In 2017, Ready Foods’ client opted for the thicker product and chose glycol rather than R-404 refrigerant as the cooling medium.
HRS’s turnkey solution for Ready Foods comprises: a transfer pump to move the product from the cook kettles into the balance tank; a balance tank to receive and mix both recycled and new incoming product; a BP-6 hydraulic pump to push product through the system; a pre-cooler, consisting of 10 AS Series triple-tubes as the pre-cooling exchanger, which cools the product using chilled water; the final cooler, comprising two Unicus scraped surface heat exchangers; and a three-way valve which sends product into the filler tank or back to the balance tank, depending on whether the temperature requirement is met or the filler tank is too full to receive product.
HRS also supplied auxiliary equipment, including a cleaning-in-place (CIP) system and a steam-powered hot water set to prevent freezing in the event of a production halt (also used to heat the solution during the automated CIP program).
“The product is very viscous so being able to clean the scraped surface heat exchanger was vital,” Creech said. “The CIP cabinet and system incorporate a centrifugal CIP pump installed alongside the BP-6 pump. This ensures the correct velocities are met, keeping the entire system clean and hygienic.”
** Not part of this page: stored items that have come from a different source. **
Boltzmann equation in r2SCAN+U predicts that hexagonal Cu1 Lu1 O2 (P6$_{3}$/mmc, hexagonal) (temperature: 300) has a r2SCAN+U BTE lattice thermal conductivity κ$_{lat}$ at 300 K, averaged over x, y and z of 21.70 W/m-K, a smallest eigenvalue of the κ$_{lat}$ tensor (r2SCAN+U, T = 300 K) of 20.6 W/m-K, a κ$_{lat}$ anisotropy ratio (max/min) at 300 K from BTE calculations using r2SCAN with a Hubbard U correction of 1.16, a r2SCAN+U BTE mode-averaged phonon linewidth normalized by frequency at 300 K of 1.32 % and a wave-like tunneling fraction of the lattice thermal conductivity at 300 K from the Boltzmann transport equation with r2SCAN+U of 0.88 %. DFT (r2SCAN) predicts that Ba2HgTaO6 (Fm-3m) has a ΔH$_{f}$ of -2.5 eV/atom.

* TaMnIrNi in Pmmm, orthorhombic: DFT-LDA density of states within about 0.2 eV of the Fermi level 0.791 states/eV per atom, mean Fermi velocity 3.477 10⁵ m/s, spin polarisation near the Fermi level 7.17 %, largest spin moment on one atom 1.311 μB
* CoCu3Al6 in P3m1, trigonal: DFT (PBEsol) volume 14.2 Å³ per atom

Computed values

Crystal & System & Method & Remark & Spin-up minus spin-down s-electron count in the atomic PAW sphere [electrons] & p contribution to the atom's net spin in its projector augmented-wave (PAW) sphere [electrons] & l = 2 spin population in the atom's PAW augmentation sphere [electrons] \\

Abarca said the cooling system has significantly increased the volume of product Ready Foods is able to produce, reducing the marinade chilling time from three hours down to one hour.
“We’ve been able to keep up with our client’s new, increased demand, even at peak times. On a five-day-a-week basis, we can hit 200,000 lbs,” he said.
The integrated system boasts a small footprint and has been designed to accommodate Ready Foods’ large proportion of Spanish-speaking employees. HRS incorporated a feature on the main page of the program which allows the controls to be switched between English and Spanish.
“It normally takes a long time to integrate a system into a factory and that’s what I was expecting here, but that has not been the case. The cooling system has evened out the playing field by allowing a medium-sized company such as ourselves to compete with the larger firms. Not only that, but it’s the type of technology which suits a lot of applications. We are using it to make a meat marinade, but the reality is that we can do anything with it," Abarca said. "The HRS cooling system has set the bar for us."